▶ _Selected passage_:
>>>

Post by Ian Chen Mon Mar 08, 2010 8:40 am

When it comes to “Marketing”, typically, most people think about strategies to sell goods or services to customers; however, Dr. Roland Rust, a professor at the University of Maryland, has a new outlook to offer. In his famous writing published by Harvard Business Review, he describes how marketing strategies today should be revised according to the current competitive markets.

Cultivating customers

Processes such as pushing new products to customer and measuring performance by aggregate sales are now considered outdated styles of developing marketing strategies. Dr. Rust focuses less on selling products and more on maximizing customer lifetime value
(CLV http://en.wikipedia.org/wiki/Customer_lifetime_value for more info.)
Instead of depending on traditional marketing strategies, Rust explains that companies should be more customer-cultivating. This means that companies must build stronger relationships with their customers and meet customer needs via two-way communication. With this, a company’s long-term value can be raised. However, before cultivating customers, a wide range of data is required, and there are many challenging problems firms are confronted with in order to manage and control customer information. Thanks to IT technology today, we can already maintain customer relationship by several integrated CRM systems.

<<<

▶ _What this exercise asks_:
1) According to the marketing post above, where is Dr. Roland Rust a professor?
2) Answer yes or no for each statement, quoting the words that decide it. Does the marketing post agree that (a) building stronger customer relationships is part of being customer-cultivating, (b) Dr. Rust focuses more on selling products than on maximizing customer lifetime value, and (c) little data is needed before cultivating customers?

▶ _Data excerpts_:
>>>

O 2.721 1.33 13.455
O 4.541 8.135 13.455
O 0.218 1.327 14.638
O 2.131 3.39 14.636
O 0.173 6.075 14.636
O 2.086 8.138 14.638
W 3.659 2.354 15.132
W 3.604 7.111 15.132
Mg 1.24 0 15.614
Mg 1.152 4.732 15.634
O 2.796 1.231 16.202
O 4.529 3.508 16.168
O 2.734 5.957 16.168
O 4.467 8.234 16.202

A (010) slab with CO added as an adsorbate (1 C, 4 Cu, 4 In, 8 Mg, 65 O and 16 W atoms), relaxed in r2SCAN with the first 48 atoms held:
98
Lattice="-9.9184 0 0 -4.7833 -9.465 0 0 0 24.8143" pbc="T T F"
O -11.899 -8.24 6.124
O -6.94 -8.24 6.124
O -10.175 -5.956 6.15
O -5.216 -5.956 6.15
O -7.006 -3.509 6.15
O -2.047 -3.509 6.15
O -10.241 -1.225 6.124
O -5.282 -1.225 6.124
Mg -8.591 -4.732 6.667
Mg -3.631 -4.732 6.667
Mg -8.679 0 6.684
Mg -3.719 0 6.684
W -11.042 -7.107 7.191
W -6.083 -7.107 7.191
W -11.099 -2.358 7.191
W -6.139 -2.358 7.191
O -9.513 -8.137 7.671
O -4.554 -8.137 7.671
O -12.583 -6.082 7.664
O -7.624 -6.082 7.664
O -9.558 -3.383 7.664
O -4.598 -3.383 7.664
O -7.669 -1.328 7.671
O -2.709 -1.328 7.671
O -11.962 -8.13 8.88
O -7.003 -8.13 8.88
O -10.133 -6.095 8.907
O -5.173 -6.095 8.907
O -7.049 -3.37 8.907
O -2.09 -3.37 8.907
O -10.179 -1.335 8.88
O -5.219 -1.335 8.88
W -8.558 -7.094 9.295
W -3.599 -7.094 9.295
W -8.623 -2.371 9.295
W -3.664 -2.371 9.295
Mg -6.199 0 10.095
Mg -1.24 0 10.095
Mg -11.07 -4.732 10.172
Mg -6.111 -4.732 10.172
O -9.282 -8.317 10.434
O -4.322 -8.317 10.434
O -12.754 -5.906 10.367
O -7.795 -5.906 10.367
O -9.386 -3.559 10.367
O -4.427 -3.559 10.367
O -7.9 -1.148 10.434
O -2.941 -1.148 10.434
O -6.803 -8.295 11.814
O -11.745 -8.248 11.827
O -10.342 -5.861 11.84
O -5.395 -5.875 11.789
O -6.834 -3.591 11.791
O -10.389 -1.222 11.845
O -5.42 -1.174 11.811
O -1.872 -3.602 11.85
Cu -8.598 -4.703 12.076
Cu -3.63 -4.748 12.072
In -13.46 -9.464 12.192
In -3.72 -0.004 12.265
W -6.168 -6.975 12.93
W -6.064 -2.487 12.932
W -11.146 -6.954 12.971
W -10.994 -2.512 12.989
O -4.689 -8.169 13.416
O -12.71 -6.08 13.398
O -7.755 -6.069 13.361
O -9.434 -3.387 13.431
O -4.477 -3.393 13.365
O -7.533 -1.29 13.415
O -9.674 -8.145 13.542
O -2.549 -1.321 13.548
O -7.217 -8.088 14.539
O -5.279 -6.074 14.524
O -6.946 -3.384 14.531
O -5.007 -1.37 14.533
O -12.161 -8.103 14.587
O -10.221 -5.976 14.617
O -2.024 -3.498 14.624
O -9.991 -1.368 14.618
W -3.805 -7.097 15.102
W -8.639 -6.881 15.094
W -3.593 -2.578 15.099
W -8.417 -2.364 15.128
In -10.821 -9.36 15.465
In -1.403 -0.094 15.481
Cu -6.114 -4.732 15.882
Cu -11.151 -4.791 15.993
O -7.69 -5.832 16.126
O -4.542 -3.628 16.131
O -4.666 -8.275 16.174
O -3.061 -6.018 16.225
O -7.55 -1.163 16.171
O -9.385 -8.077 16.261
O -9.1 -3.416 16.3
O -2.844 -1.381 16.264
C -10.981 -4.677 17.791
O -10.865 -4.602 18.915

A (010) slab with CO added as an adsorbate (1 C, 4 Cu, 4 In, 8 Mg, 65 O and 16 W atoms), relaxed in r2SCAN with the first 48 atoms held:
98
Lattice="-9.9184 0 0 -4.7833 -9.465 0 0 0 24.8143" pbc="T T F"
O -11.899 -8.24 6.124
O -6.94 -8.24 6.124
O -10.175 -5.956 6.15
O -5.216 -5.956 6.15
O -7.006 -3.509 6.15
O -2.047 -3.509 6.15
O -10.241 -1.225 6.124
O -5.282 -1.225 6.124
Mg -8.591 -4.732 6.667
Mg -3.631 -4.732 6.667
Mg -8.679 0 6.684
Mg -3.719 0 6.684
W -11.042 -7.107 7.191
W -6.083 -7.107 7.191
W -11.099 -2.358 7.191
W -6.139 -2.358 7.191
O -9.513 -8.137 7.671
O -4.554 -8.137 7.671
O -12.583 -6.082 7.664
O -7.624 -6.082 7.664
O -9.558 -3.383 7.664
O -4.598 -3.383 7.664
O -7.669 -1.328 7.671
O -2.709 -1.328 7.671
O -11.962 -8.13 8.88
O -7.003 -8.13 8.88
O -10.133 -6.095 8.907
O -5.173 -6.095 8.907
O -7.049 -3.37 8.907
O -2.09 -3.37 8.907
O -10.179 -1.335 8.88
O -5.219 -1.335 8.88
W -8.558 -7.094 9.295
W -3.599 -7.094 9.295
W -8.623 -2.371 9.295
W -3.664 -2.371 9.295
Mg -6.199 0 10.095
Mg -1.24 0 10.095
Mg -11.07 -4.732 10.172
Mg -6.111 -4.732 10.172
O -9.282 -8.317 10.434
O -4.322 -8.317 10.434
O -12.754 -5.906 10.367
O -7.795 -5.906 10.367
O -9.386 -3.559 10.367
O -4.427 -3.559 10.367
O -7.9 -1.148 10.434
O -2.941 -1.148 10.434
O -11.721 -8.287 11.846
O -6.754 -8.273 11.833
O -10.335 -5.871 11.813
O -5.349 -5.863 11.814
O -6.847 -3.597 11.811
O -1.911 -3.607 11.814
O -10.425 -1.193 11.822
O -5.459 -1.18 11.831
Cu -8.591 -4.732 12.077
Cu -3.629 -4.736 12.105
In -8.5 -9.457 12.209
In -8.685 -0.002 12.208
W -11.07 -2.484 12.949
W -11.068 -6.992 12.964
W -6.107 -6.977 12.958
W -6.111 -2.47 12.954
O -12.646 -6.105 13.408
O -7.674 -6.064 13.375
O -9.502 -3.392 13.374
O -4.534 -3.368 13.398
O -9.554 -8.111 13.465
O -4.614 -8.146 13.483
O -7.625 -1.349 13.454
O -2.646 -1.322 13.47
O -12.063 -8.124 14.626
O -7.124 -8.085 14.575
O -10.142 -6.008 14.559
O -5.169 -6.032 14.568
O -7.034 -3.435 14.565
O -2.09 -3.432 14.566
O -10.067 -1.373 14.563
O -5.102 -1.333 14.577
W -3.649 -6.986 15.109
W -8.609 -6.938 15.09
W -8.574 -2.509 15.083
W -3.61 -2.477 15.086
In -6.02 -9.46 15.567
In -6.18 -0.013 15.696
Cu -11.089 -4.735 15.867
Cu -6.089 -4.721 15.864
O -7.686 -5.861 16.129
O -9.49 -3.586 16.128
O -4.487 -8.168 16.232
O -9.416 -8.109 16.225
O -12.669 -5.895 16.156
O -4.53 -3.538 16.153
O -7.796 -1.309 16.21
O -2.793 -1.279 16.215
C -5.403 -0.913 17.931
O -5.036 -1.311 18.912

A (010) slab with CO added as an adsorbate (1 C, 4 Cu, 4 In, 8 Mg, 65 O and 16 W atoms), relaxed in r2SCAN with the first 48 atoms held:
98
Lattice="-9.9184 0 0 -4.7833 -9.465 0 0 0 24.8143" pbc="T T F"
O -9.407 -8.178 6.098
O -4.448 -8.178 6.098
O -7.774 -1.287 6.098
O -2.815 -1.287 6.098
O -12.643 -5.901 6.158
O -7.684 -5.901 6.158
O -9.497 -3.564 6.158
O -4.538 -3.564 6.158
Cu -11.07 -4.732 6.443
Cu -6.111 -4.732 6.443
In -6.199 0 6.645
In -1.24 0 6.645
W -8.586 -6.974 7.216
W -3.627 -6.974 7.216
W -8.595 -2.491 7.216
W -3.636 -2.491 7.216
O -12.038 -8.113 7.724
O -7.079 -8.113 7.724
O -10.115 -6.037 7.726
O -5.156 -6.037 7.726
O -7.066 -3.428 7.726
O -2.107 -3.428 7.726
O -10.102 -1.352 7.724
O -5.143 -1.352 7.724
O -9.5 -8.109 8.877
O -4.541 -8.109 8.877
O -12.609 -6.078 8.897
O -7.65 -6.078 8.897
O -9.531 -3.387 8.897
O -4.572 -3.387 8.897
O -7.681 -1.356 8.877
O -2.722 -1.356 8.877
W -11.041 -7.006 9.339
W -6.082 -7.006 9.339
W -11.099 -2.459 9.339
W -6.14 -2.459 9.339
In -8.679 0 10.134
In -3.719 0 10.134
Cu -8.591 -4.732 10.208
Cu -3.631 -4.732 10.208
O -11.702 -8.277 10.478
O -6.743 -8.277 10.478
O -10.311 -5.856 10.474
O -5.352 -5.856 10.474
O -6.87 -3.609 10.474
O -1.911 -3.609 10.474
O -10.438 -1.188 10.478
O -5.479 -1.188 10.478
O -9.294 -8.317 11.882
O -4.324 -8.309 11.883
O -12.747 -5.906 11.922
O -7.794 -5.912 11.909
O -4.433 -3.559 11.935
O -9.387 -3.549 11.92
O -2.939 -1.157 11.883
O -7.885 -1.15 11.88
Mg -6.113 -4.733 12.149
Mg -11.069 -4.725 12.151
Mg -1.24 0.001 12.231
Mg -6.198 -0.002 12.253
W -8.564 -7.075 12.996
W -3.607 -7.067 13.005
W -8.611 -2.385 13.003
W -3.654 -2.394 13.013
O -7.035 -8.137 13.446
O -10.107 -6.07 13.415
O -5.156 -6.08 13.41
O -7.072 -3.395 13.421
O -2.104 -3.378 13.419
O -10.14 -1.315 13.448
O -11.992 -8.13 13.47
O -5.188 -1.337 13.475
O -9.545 -8.132 14.639
O -4.576 -8.13 14.644
O -12.588 -6.061 14.64
O -7.639 -6.083 14.625
O -9.549 -3.371 14.636
O -7.632 -1.329 14.636
O -2.681 -1.311 14.635
O -4.58 -3.399 14.671
W -11.056 -7.097 15.128
W -6.111 -7.127 15.125
W -6.119 -2.364 15.141
W -11.071 -2.316 15.128
Mg -13.437 -9.451 15.591
Mg -8.589 -4.726 15.627
Mg -3.74 -0.005 15.602
Mg -3.614 -4.747 15.746
O -11.916 -8.207 16.219
O -6.976 -8.244 16.199
O -5.28 -5.956 16.162
O -10.186 -5.936 16.164
O -7.005 -3.513 16.17
O -2.008 -3.461 16.174
O -10.203 -1.197 16.198
O -5.274 -1.235 16.222
C -2.919 -5.532 17.925
O -12.465 -5.86 18.931

A (010) slab (4 Cu, 4 In, 8 Mg, 64 O and 16 W atoms), relaxed in r2SCAN with the first 48 atoms held:
96
Lattice="-9.9184 0 0 -4.7833 -9.465 0 0 0 24.8143" pbc="T T F"
O -11.899 -8.24 6.124
O -6.94 -8.24 6.124
O -10.175 -5.956 6.15
O -5.216 -5.956 6.15
O -7.006 -3.509 6.15
O -2.047 -3.509 6.15
O -10.241 -1.225 6.124
O -5.282 -1.225 6.124
Mg -8.591 -4.732 6.667
Mg -3.631 -4.732 6.667
Mg -8.679 0 6.684
Mg -3.719 0 6.684
W -11.042 -7.107 7.191
W -6.083 -7.107 7.191
W -11.099 -2.358 7.191
W -6.139 -2.358 7.191
O -9.513 -8.137 7.671
O -4.554 -8.137 7.671
O -12.583 -6.082 7.664
O -7.624 -6.082 7.664
O -9.558 -3.383 7.664
O -4.598 -3.383 7.664
O -7.669 -1.328 7.671
O -2.709 -1.328 7.671
O -11.962 -8.13 8.88
O -7.003 -8.13 8.88
O -10.133 -6.095 8.907
O -5.173 -6.095 8.907
O -7.049 -3.37 8.907
O -2.09 -3.37 8.907
O -10.179 -1.335 8.88
O -5.219 -1.335 8.88
W -8.558 -7.094 9.295
W -3.599 -7.094 9.295
W -8.623 -2.371 9.295
W -3.664 -2.371 9.295
Mg -6.199 0 10.095
Mg -1.24 0 10.095
Mg -11.07 -4.732 10.172
Mg -6.111 -4.732 10.172
O -9.282 -8.317 10.434
O -4.322 -8.317 10.434
O -12.754 -5.906 10.367
O -7.795 -5.906 10.367
O -9.386 -3.559 10.367
O -4.427 -3.559 10.367
O -7.9 -1.148 10.434
O -2.941 -1.148 10.434
O -11.726 -8.277 11.83
O -6.766 -8.278 11.831
O -10.327 -5.866 11.812
O -5.37 -5.866 11.812
O -6.852 -3.6 11.813
O -1.894 -3.599 11.814
O -10.414 -1.188 11.83
O -5.455 -1.187 11.83
Cu -8.59 -4.732 12.088
Cu -3.632 -4.732 12.088
In -8.678 0 12.215
In -3.719 0 12.215
W -11.083 -6.98 12.955
W -6.124 -6.981 12.956
W -11.056 -2.484 12.956
W -6.096 -2.485 12.955
O -12.657 -6.083 13.387
O -7.699 -6.085 13.387
O -9.481 -3.38 13.389
O -4.522 -3.38 13.388
O -9.59 -8.138 13.475
O -4.629 -8.136 13.474
O -7.591 -1.328 13.473
O -2.632 -1.327 13.474
O -12.102 -8.105 14.578
O -7.142 -8.106 14.578
O -10.153 -6.024 14.562
O -5.194 -6.022 14.561
O -7.026 -3.44 14.562
O -2.067 -3.44 14.564
O -10.037 -1.358 14.579
O -5.078 -1.358 14.578
W -8.629 -6.969 15.098
W -3.67 -6.967 15.098
W -8.55 -2.494 15.098
W -3.59 -2.494 15.099
In -10.98 -9.463 15.579
In -6.022 -9.464 15.581
Cu -11.065 -4.73 15.868
Cu -6.11 -4.732 15.867
O -12.668 -5.888 16.137
O -7.71 -5.891 16.138
O -9.467 -3.572 16.14
O -4.51 -3.573 16.138
O -9.45 -8.157 16.222
O -4.493 -8.153 16.221
O -7.726 -1.306 16.22
O -2.768 -1.306 16.222

A (010) slab (4 Cu, 4 In, 8 Mg, 64 O and 16 W atoms), relaxed in HSE06+D4 with the first 48 atoms held:
96
Lattice="-9.9184 0 0 -4.7833 -9.465 0 0 0 24.8143" pbc="T T F"
O -11.899 -8.24 6.124
O -6.94 -8.24 6.124
O -10.175 -5.956 6.15
O -5.216 -5.956 6.15
O -7.006 -3.509 6.15
O -2.047 -3.509 6.15
O -10.241 -1.225 6.124
O -5.282 -1.225 6.124
Mg -8.591 -4.732 6.667
Mg -3.631 -4.732 6.667
Mg -8.679 0 6.684
Mg -3.719 0 6.684
W -11.042 -7.107 7.191
W -6.083 -7.107 7.191
W -11.099 -2.358 7.191
W -6.139 -2.358 7.191
O -9.513 -8.137 7.671
O -4.554 -8.137 7.671
O -12.583 -6.082 7.664
O -7.624 -6.082 7.664
O -9.558 -3.383 7.664
O -4.598 -3.383 7.664
O -7.669 -1.328 7.671
O -2.709 -1.328 7.671
O -11.962 -8.13 8.88
O -7.003 -8.13 8.88
O -10.133 -6.095 8.907
O -5.173 -6.095 8.907
O -7.049 -3.37 8.907
O -2.09 -3.37 8.907
O -10.179 -1.335 8.88
O -5.219 -1.335 8.88
W -8.558 -7.094 9.295
W -3.599 -7.094 9.295
W -8.623 -2.371 9.295
W -3.664 -2.371 9.295
Mg -6.199 0 10.095
Mg -1.24 0 10.095
Mg -11.07 -4.732 10.172
Mg -6.111 -4.732 10.172
O -9.282 -8.317 10.434
O -4.322 -8.317 10.434
O -12.754 -5.906 10.367
O -7.795 -5.906 10.367
O -9.386 -3.559 10.367
O -4.427 -3.559 10.367
O -7.9 -1.148 10.434
O -2.941 -1.148 10.434
O -11.733 -8.289 11.83
O -6.773 -8.289 11.83
O -10.376 -5.896 11.795
O -5.416 -5.896 11.795
O -6.806 -3.569 11.795
O -1.847 -3.569 11.795
O -10.408 -1.176 11.83
O -5.449 -1.176 11.83
Cu -8.591 -4.732 12.124
Cu -3.631 -4.732 12.124
In -8.679 0 12.199
In -3.719 0 12.199
W -11.089 -6.999 12.942
W -6.13 -6.999 12.942
W -11.052 -2.466 12.942
W -6.093 -2.466 12.942
O -9.592 -8.144 13.442
O -4.633 -8.144 13.442
O -12.648 -6.12 13.397
O -7.689 -6.12 13.397
O -9.492 -3.345 13.397
O -4.533 -3.345 13.397
O -7.589 -1.321 13.442
O -2.63 -1.321 13.442
O -10.149 -6.057 14.532
O -5.19 -6.057 14.532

<<<

▶ _Written responses_:
1) At the University of Maryland.

2)
(a) Yes: "This means that companies must build stronger relationships with their customers".
(b) No: "Dr. Rust focuses less on selling products and more on maximizing customer lifetime value".
(c) No: "before cultivating customers, a wide range of data is required".